The Cairo Institute for Human Rights Studies (CIHRS) expresses its serious alarm following the UN Security Council’s adoption of Resolution 2803, endorsing the United States–led Comprehensive Plan to End the Gaza Conflict. While CIHRS welcomes all efforts aimed at finding a just and peaceful solution in Palestine, the resolution fails to address the root causes and ongoing structural impediments that have preempted peace in the region for more than 70 years. The resolution as its stands echoes the grave shortcomings of the League of Nations mandate in 1922, which laid the groundwork for decades of dispossession.

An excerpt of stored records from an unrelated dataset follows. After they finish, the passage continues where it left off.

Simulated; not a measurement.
{"formula": "ScTiSb", "space_group": "P4/nmm", "property": "plasma frequency and Fermi velocity", "method": {"name": "r²SCAN", "program": "The DFT code and BoltzTraP2 26.3.1", "known_error": "In our tests on 28 metals, its plasma frequencies missed the measured ones by 13% in the median and were mostly too high, most of all in the magnets Fe and FeSn, at 1.7 and 2.6 times the measured."}, "notes": ["BoltzTraP2 interpolated the bands from 637 irreducible k-points. The sums over the Fermi surface are at 300 K, without spin–orbit coupling, averaged over magnetic domains. The plasma frequency is Drude's, unscreened. All electrons are taken to have one mean free path λ, which isn't calculated. Correlations that make electrons heavier are left out.", "These are the figures of the magnetic order that is given, and can change much with that order.", "The remaining notes are on the crystal's structure and ground state.", "r²SCAN can give a metal moments that are too large, or that the real one lacks, and can choose the wrong order."], "caution": "The crystal's structure or ground state is in some doubt; see the notes after the results.", "structure": {"origin_choice": 2, "cell": {"a": 4.059, "c": 7.641}, "sites": [["Sc", "2c", 0.25, 0.25, 0.348], ["Ti", "2a", 0.75, 0.25, 0], ["Sb", "2c", 0.25, 0.25, 0.7343]], "relaxed_in": "r²SCAN", "starting_structure": "a calculated one from the Alexandria database"}, "values": {"plasma_frequency_eV": 1.9, "rms_fermi_velocity_1e5_m_per_s": 1.93, "resistivity_times_mean_free_path_1e-16_ohm_m2": 28.3, "lowest_plasma_frequency_eV": 1.66, "highest_plasma_frequency_eV": 2.01, "resistivity_times_mean_free_path_along_best_axis_1e-16_ohm_m2": 24.8, "resistivity_times_mean_free_path_along_worst_axis_1e-16_ohm_m2": 39.3}, "ground_state": {"method": "r²SCAN", "program": "dft", "energy_above_hull_meV_per_atom": 0, "magnetic_order": "antiferromagnetic"}, "notes_on_the_results": {"notes": ["The plasma frequency is 2.01 eV in the ab plane and 1.66 along c, with a root mean square of 1.90. On their own k-mesh, these sums have 0.78 states per eV and atom at the Fermi level.", "The resistivity times λ is 24.8 × 10⁻¹⁶ Ω m² in the ab plane and 39.3 along c, with a harmonic mean of 28.3.", "The remaining notes are on the crystal's structure and ground state.", "In its magnetic order, a distortion strains the crystal by up to 0.8% and shifts atoms by up to 0.02 Å, which is averaged out in the structure that is given."]}, "run_times": {"this_property": ["r²SCAN single point with band energies, 5 runs (12 atoms, 400 k-points, spin-polarised): from 38 s (bands at 91 k-points) to 2.5 min (bands at 637 k-points) on 16 vCPUs (AMD EPYC), summing to 5.8 min.", "BoltzTraP2, band interpolation and Boltzmann transport, 3 runs (12 atoms, 14 bands): from 4 s (91 irreducible k-points) to 5 s (637 irreducible k-points) on 4 vCPUs (Intel Xeon), summing to 14 s.", "Together these used 93 vCPU-minutes."]}}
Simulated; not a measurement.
{"formula": "Cs3LiMg2Cl8", "space_group": "P-3m1", "property": "band gap", "method": {"name": "HSE06, without phonons or spin–orbit coupling, but for the values that name the coupling", "program": "dft"}, "structure": {"cell": {"a": 7.175, "c": 9.435}, "sites": [["Cs", "1a", 0, 0, 0], ["Cs", "2d", "1/3", "2/3", 0.3676], ["Li", "1b", 0, 0, 0.5], ["Mg", "2d", "1/3", "2/3", 0.777], ["Cl", "2d", "1/3", "2/3", 0.0187], ["Cl", "6i", 0.1622, 0.8378, 0.6739]], "relaxed_in": "r²SCAN+rVV10", "starting_structure": "a calculated one from the Alexandria database"}, "values": {"band_gap_eV": 6.62, "gap_type": "indirect", "valence_top_at": "M", "conduction_bottom_at": "Γ", "least_direct_gap_eV": 6.65, "least_direct_gap_at": "Γ", "band_gap_with_spin_orbit_eV": 6.62}, "ground_state": {"method": "r²SCAN+rVV10", "program": "dft", "energy_above_hull_meV_per_atom": 54, "band_gap_eV": 5.9, "magnetic_order": "none"}, "notes_on_the_results": {"notes": ["Spin–orbit coupling doesn't change the gap in r²SCAN on this structure, and so is taken not to change HSE06's."], "on_the_method": {"known_error": "In our tests on 19 halides to which it gave over 6 eV, HSE06 was 2 eV narrower than the measured gap on average."}}, "run_times": {"this_property": ["HSE06 single point with band energies (14 atoms, 18 k-points, bands at 2 k-points): 30 s on 16 vCPUs (Intel Xeon).", "r²SCAN single point, 2 runs (14 atoms): 11 s (36 k-points) and 20 s (108 k-points) on 4 vCPUs (Intel Xeon).", "r²SCAN single point with band energies, 2 runs (14 atoms, 36 k-points): 17 s (bands at 11 k-points) and 21 s (bands at 25 k-points) on 4 vCPUs (Intel Xeon).", "r²SCAN+SOC single point with band energies (14 atoms, 36 k-points, with a search for the band edges over many further k-points): 16 s on 16 vCPUs (Intel Xeon).", "Together these used 17 vCPU-minutes.", "Of these, the runs added for a study of the band edges with spin–orbit coupling (methods run: r²SCAN, r²SCAN+SOC) used 8.9 vCPU-minutes.", "A calculation may also rest on runs that weren't added for it."]}}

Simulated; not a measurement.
{"formula": "FeAsTe", "space_group": "P2_1/c", "property": "electric field gradients and quadrupole couplings", "method": {"name": "r²SCAN", "program": "dft", "known_error": "In our tests on 74 crystals, 83 quadrupole couplings of various elements lay typically 10% from the measured ones, and within 25% four times in five, though small ones can be far off."}, "notes": ["The gradients are for atoms at rest. Vzz is the tensor's principal value of largest size. A coupling is the size of eQVzz/h, for the isotope's tabulated quadrupole moment Q (Stone, IAEA, INDC(NDS)-0833, 2021).", "Spin–orbit coupling is left out, which can move the gradients at and beside Te. In our tests it moved some heavy elements' by next to nothing, and Bi's in Bi₂Se₃ by over half."], "caution": "Some of these results are doubtful; see the notes after them.", "values": {"sites": {"Fe": {"Vzz_1e21_V_per_m2": 3.72, "asymmetry": 0.76}, "As": {"Vzz_1e21_V_per_m2": -20.7, "asymmetry": 0.8, "Vzz_axis": "at 35° to its shortest bond (to Fe)", "isotope": "75As", "quadrupole_coupling_size_MHz": 156, "highest_NQR_line_MHz": 85.8}, "Te": {"Vzz_1e21_V_per_m2": 13.2, "asymmetry": 0.67}}}, "structure": {"cell": {"a": 6.201, "b": 6.102, "c": 6.226, "beta": 114.13}, "sites": [["Fe", "4e", 0.2146, 0.0094, 0.2078], ["As", "4e", 0.1431, 0.1478, 0.8376], ["Te", "4e", 0.3464, 0.6284, 0.1342]], "relaxed_in": "r²SCAN", "starting_structure": "a calculated one from the Materials Project"}, "ground_state": {"method": "r²SCAN", "program": "dft", "energy_above_hull_meV_per_atom": 0, "magnetic_order": "none"}, "notes_on_the_results": {"notes": ["By Löwdin's projections, As's p orbital along the axis of Vzz holds 1.33 electrons, and the two across it 1.09 each on average. These counts move charge from anions to cations, so they compare only between sites with like neighbours, and to about 0.03 electron. They can explain a change of tens of percent in a gradient, but no smaller one.", "Where the asymmetry is near 1, Vzz's sign and axis say little.", "The remaining notes are on the crystal's structure and ground state.", "Without spin–orbit coupling, a narrow gap in r²SCAN of a compound of Sb, Te, Hg or Tl can be too wide as well as too narrow."]}, "run_times": {"this_property": ["r²SCAN single point with electric field gradients (12 atoms, 180 k-points): 40 s on 4 vCPUs (Intel Xeon).", "r²SCAN single point (12 atoms, 180 k-points): 61 s on 4 vCPUs (Intel Xeon).", "Together these used 6.7 vCPU-minutes."]}}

“A process that sidesteps the machinery of occupation and the atrocities it enables cannot deliver peace. A just transition must dismantle the structures that sustain violence against Palestinians, establish binding and enforceable standards for accountability, and guarantee that Palestinians themselves shape the political future of their own state. As drafted, this resolution risks cementing the very conditions that have fueled repeated devastation,” said Ziad Abdeltawab, Director of CIHRS.
The UNSC resolution authorized the gradual demilitarization of the Gaza Strip and the creation of a ‘Board of Peace’ (BoP) as a transitional governing administration with international legal personality that will set the framework and operations for the redevelopment of Gaza until the Palestinian Authority (PA) has ‘satisfactorily completed its reform program’. The resolution also mandated the BoP to establish the international stabilisation force (ISF) under a ‘unified command deemed acceptable’ by the BoP itself. However, the resolution did not define the ISF’s mandate, scope, or operational framework, leaving these critical decisions to the discretion of Member States participating in the BoP.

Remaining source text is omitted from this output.